I see both of these in yarn-site.xml
and I see the explanations here.
yarn.scheduler.maximum-allocation-mb
is given the following definition: The maximum allocation for every container request at the RM, in MBs. Memory requests higher than this will throw a InvalidResourceRequestException. Does this mean memory requests ONLY on the resourcemanager are limited by this value?
And yarn.nodemanager.resource.memory-mb
is given definition of Amount of physical memory, in MB, that can be allocated for containers. Does this mean the total amount for all containers across the entire cluster, summed together?
HOwever, I still cannot discern between these. Those explanations make me think that they are the same.
Even more confusing, their default values are exactly the same: 8192 mb. How do I tell difference between these? Thank you.
Consider in a scenario where you are setting up a cluster where each machine having 48 GB of RAM. Some of this RAM should be reserved for Operating System and other installed applications.
yarn.nodemanager.resource.memory-mb:
Amount of physical memory, in MB, that can be allocated for containers.
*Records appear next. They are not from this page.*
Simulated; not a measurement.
{"formula": "YNi", "space_group": "Pnma", "property": "surface energy and work function", "of": {"face": "(0 0 1)", "termination": "YNi, with YNi at 1.37 Å beneath it as cut"}, "method": {"name": "r²SCAN on a slab", "program": "dft", "known_error": "In our r²SCAN tests, work functions were 0.2 eV too low on average and up to 0.7 (37 faces of 16 crystals), and five elements' mean surface energies within 21% of measurement; compounds' are untested."}, "notes": ["The slab has no spin, so any moment that Ni would take up at the face is left out.", "The surface stress is rough: in our test on one face of a metal, it went from 0.8 to 1.9 N/m with the mesh and the thickness.", "The cut breaks 20.5 Y–Ni (2.87 to 3.01 Å), 20.5 Y–Y (3.56 to 3.60 Å) and 6.8 Ni–Ni (2.47 Å) bonds per nm², for the two new faces together.", "The slab is bare and stoichiometric. A learned potential (PET-OMat) chose its cut and starting positions, from which r²SCAN relaxed it. A reconstruction may have been missed, and no other thickness was tried."], "structure": {"cell": {"a": 7.184, "b": 4.072, "c": 5.493}, "sites": [["Y", "4c", 0.1803, 0.25, 0.1322], ["Ni", "4c", 0.035, 0.25, 0.6182]], "relaxed_in": "r²SCAN", "starting_structure": "a measured one from the Crystallography Open Database", "slab": {"atoms": 24, "thickness_A": 16.5, "surface_cell": {"a": 4.07, "b": 7.18, "gamma": 90.0}}}, "values": {"surface_energy_J_per_m2": 1.28, "work_function_eV": 3.01, "tensile_surface_stress_averaged_over_directions_N_per_m": 1.3, "outer_atoms_move_out_from_slab_middle_A": {"Y": -0.05, "Ni": -0.37}}, "ground_state": {"method": "r²SCAN", "program": "dft", "energy_above_hull_meV_per_atom": 0, "magnetic_order": "none"}, "run_times": {"this_property": ["The learned potential PET-OMat, first guess at the structure, which DFT may not use (8 atoms): 8 s on 4 vCPUs (AMD EPYC).", "The learned potential PET-OMat, screening and relaxations of candidate slabs, 3 runs (at most 112 atoms): from 24 s (1 face) to 2.7 min (14 faces) on 16 vCPUs, summing to 3.6 min.", "r²SCAN relaxation in a fixed cell (24 atoms, 36 k-points, cell with vacuum, 4 steps): 4 s on one H100 GPU.", "r²SCAN single point, 2 runs: 89 s (8 atoms, 1,260 k-points) and 2.1 min (24 atoms, 84 k-points, cell with vacuum) on 4 vCPUs (Intel Xeon).", "r²SCAN single point (8 atoms, 1,344 k-points): 12 s on 16 vCPUs (AMD EPYC).", "r²SCAN relaxation in a fixed cell, 2 runs (cell with vacuum, 4 steps): 14 s (16 atoms, 63 k-points) and 53 s (24 atoms, 54 k-points) on 16 vCPUs.", "r²SCAN single point, 3 runs: from 24 s (8 atoms, 1,400 k-points) to 2.0 min (24 atoms, 112 k-points, cell with vacuum) on 16 vCPUs (Intel Xeon), summing to 3.5 min.", "Together these used 2.5 vCPU-hours and 4 s of an H100.", "These runs were for 3 cuts of its faces together."]}}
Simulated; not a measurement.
{"formula": "RbScF4", "space_group": "Cmcm", "property": "spin–orbit splittings at the band edges", "method": {"name": "r²SCAN with spin–orbit coupling", "program": "dft", "known_error": "In our tests on 11 semiconductors with no atom heavier than tellurium, r²SCAN's split-off energies were typically 5% under the measured ones (in Carrier and Wei, arXiv:cond-mat/0403409), while its gaps are usually too narrow, and its spin splittings have had only one test against measurement (Sakano et al., arXiv:1205.3005)."}, "notes": ["The bands, and so the gap, were made self-consistent with spin–orbit coupling, with no atom moved.", "The crystal has an inversion, which with time reversal keeps every level twofold, so no band's spins are split.", "The remaining notes are on the crystal's structure and ground state.", "The gap of a halide in r²SCAN is typically 25 to 35% too narrow, by our tests."], "values": {"r²SCAN_gap_without_the_coupling_eV": 6.91, "r²SCAN_gap_with_the_coupling_eV": 6.91, "valence_top_at": "Γ", "conduction_bottom_at": "Γ", "valence_spin_splitting_meV": 0, "valence_spin_splitting_coefficient_α_eV_Å": 0, "conduction_spin_splitting_meV": 0, "conduction_spin_splitting_coefficient_α_eV_Å": 0}, "structure": {"cell": {"a": 4.12, "b": 16.328, "c": 6.301}, "sites": [["Rb", "4c", 0, 0.3239, 0.25], ["Sc", "4c", 0, 0.0824, 0.25], ["F", "4a", 0, 0, 0], ["F", "4c", 0, 0.5754, 0.25], ["F", "8f", 0, 0.1691, 0.0362]], "relaxed_in": "r²SCAN", "starting_structure": "a calculated one from the Alexandria database"}, "ground_state": {"method": "r²SCAN", "program": "dft", "energy_above_hull_meV_per_atom": 19, "magnetic_order": "none"}, "notes_on_the_results": {"notes": ["Without the coupling, neither edge is a threefold level that lies clear of the other bands, so no split-off energy is given.", "The remaining notes are on the crystal's structure and ground state.", "Another structure of this formula, one from the Materials Project in space group Cmcm too but with its atoms arranged differently, lies 11 meV per atom below the crystal."]}, "run_times": {"this_property": ["r²SCAN+SOC single point with band energies (12 atoms, 48 k-points, with a search for the band edges over many further k-points): 8 s on 16 vCPUs (Intel Xeon)."]}}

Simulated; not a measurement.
{"formula": "Tb4N2Se3", "space_group": "C2/m", "property": "electric field gradients and quadrupole couplings", "method": {"name": "r²SCAN", "program": "our DFT code", "known_error": "In our tests on 74 crystals, 83 quadrupole couplings of various elements lay typically 10% from the measured ones, and within 25% four times in five, though small ones can be far off."}, "notes": ["The gradients are for atoms at rest. Vzz is the tensor's principal value of largest size. A coupling is the size of eQVzz/h, for the isotope's tabulated quadrupole moment Q (Stone, IAEA, INDC(NDS)-0833, 2021). A site's number counts its element's sites in the structure's order.", "Any hyperfine field from the 4f moments of Tb is left out.", "The remaining notes are on the crystal's structure and ground state.", "Tb is calculated as trivalent, with its 4f electrons held in the core, so their moment and levels are left out. Its PAW file is pslibrary's, regenerated with an added f projector that was set by agreement with VASP.", "The gap in r²SCAN is typically 20 to 30% too narrow, by our tests."], "caution": "Some of these results are doubtful; see the notes after them.", "structure": {"cell": {"a": 13.35, "b": 3.936, "c": 10.29, "beta": 129.61}, "sites": [["Tb", "4i", 0.2433, 0, 0.3596], ["Tb", "4i", 0.4422, 0, 0.1516], ["N", "4i", 0.352, 0, 0.6378], ["Se", "2a", 0, 0, 0], ["Se", "4i", 0.166, 0, 0.7721]], "relaxed_in": "r²SCAN", "starting_structure": "a measured one from the Crystallography Open Database"}, "values": {"sites": {"Tb1": {"Vzz_1e21_V_per_m2": null}, "Tb2": {"Vzz_1e21_V_per_m2": null}, "N": {"Vzz_1e21_V_per_m2": -2.02, "asymmetry": 0.23, "Vzz_axis": "at 23° to its shortest bond (to Tb)", "isotope": "14N", "quadrupole_coupling_size_MHz": 1.0, "highest_NQR_line_MHz": 0.806}, "Se1": {"Vzz_1e21_V_per_m2": 6.05, "asymmetry": 0.89}, "Se2": {"Vzz_1e21_V_per_m2": 2.07, "asymmetry": 0.1}}}, "ground_state": {"method": "r²SCAN", "program": "our DFT code", "energy_above_hull_meV_per_atom": 0, "magnetic_order_without_4f_moments": "none"}, "notes_on_the_results": {"notes": ["In 10²¹ V/m², Vzz comes out as +19.5 (asymmetry 0.07) at Tb1 and −16.7 (asymmetry 0.08) at Tb2. That isn't given as a value, since the 4f electrons are frozen as a round shell, which leaves out their own gradient.", "By Löwdin's projections, N's p orbital along the axis of Vzz holds 1.42 electrons, and the two across it 1.40 each on average. These counts move charge from anions to cations, so they compare only between sites with like neighbours, and to about 0.03 electron. In our tests an imbalance of under 0.2 electron followed the gradient poorly.", "Where the asymmetry is near 1, Vzz's sign and axis say little.", "The remaining notes are on the crystal's structure and ground state.", "Learned potentials relaxed some other structures of this formula and put them higher, and DFT didn't calculate them, so one may still be lower."]}, "run_times": {"this_property": ["Our DFT code, r²SCAN single point with electric field gradients (9 atoms, 180 k-points): 13 s on 4 vCPUs (AMD EPYC).", "Our DFT code, r²SCAN single point (9 atoms, 180 k-points): 28 s on 4 vCPUs (AMD EPYC).", "Together these used 2.7 vCPU-minutes."]}}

It means the amount of memory YARN can utilize on this node and therefore this property should be lower than the total memory of that machine.
<name>yarn.nodemanager.resource.memory-mb</name>
<value>40960</value> <!-- 40 GB -->
The next step is to provide YARN guidance on how to break up the total resources available into Containers. You do this by specifying the minimum unit of RAM to allocate for a Container.
In yarn-site.xml
<name>yarn.scheduler.minimum-allocation-mb</name> <!-- RAM-per-container ->
<value>2048</value>
yarn.scheduler.maximum-allocation-mb:
It defines the maximum memory allocation available for a container in MB
it means RM can only allocate memory to containers in increments of "yarn.scheduler.minimum-allocation-mb"
and not exceed "yarn.scheduler.maximum-allocation-mb"
and It should not be more then total allocated memory of the Node.
In yarn-site.xml
<name>yarn.scheduler.maximum-allocation-mb</name> <!-Max RAM-per-container->
<value>8192</value>
For MapReduce applications, YARN processes each map or reduce task in a container and on a single machine there can be number of containers.
We want to allow for a maximum of 20 containers on each node, and thus need (40 GB total RAM) / (20 # of containers) = 2 GB minimum per container controlled by property yarn.scheduler.minimum-allocation-mb
Again we want to restrict maximum memory utilization for a container controlled by property "yarn.scheduler.maximum-allocation-mb"
For example, if one job is asking for 2049 MB memory per map container(mapreduce.map.memory.mb=2048 set in mapred-site.xml
), RM will give it one 4096 MB(2*yarn.scheduler.minimum-allocation-mb
) container.
If you have a huge MR job which asks for a 9999 MB map container, the job will be killed with the error message.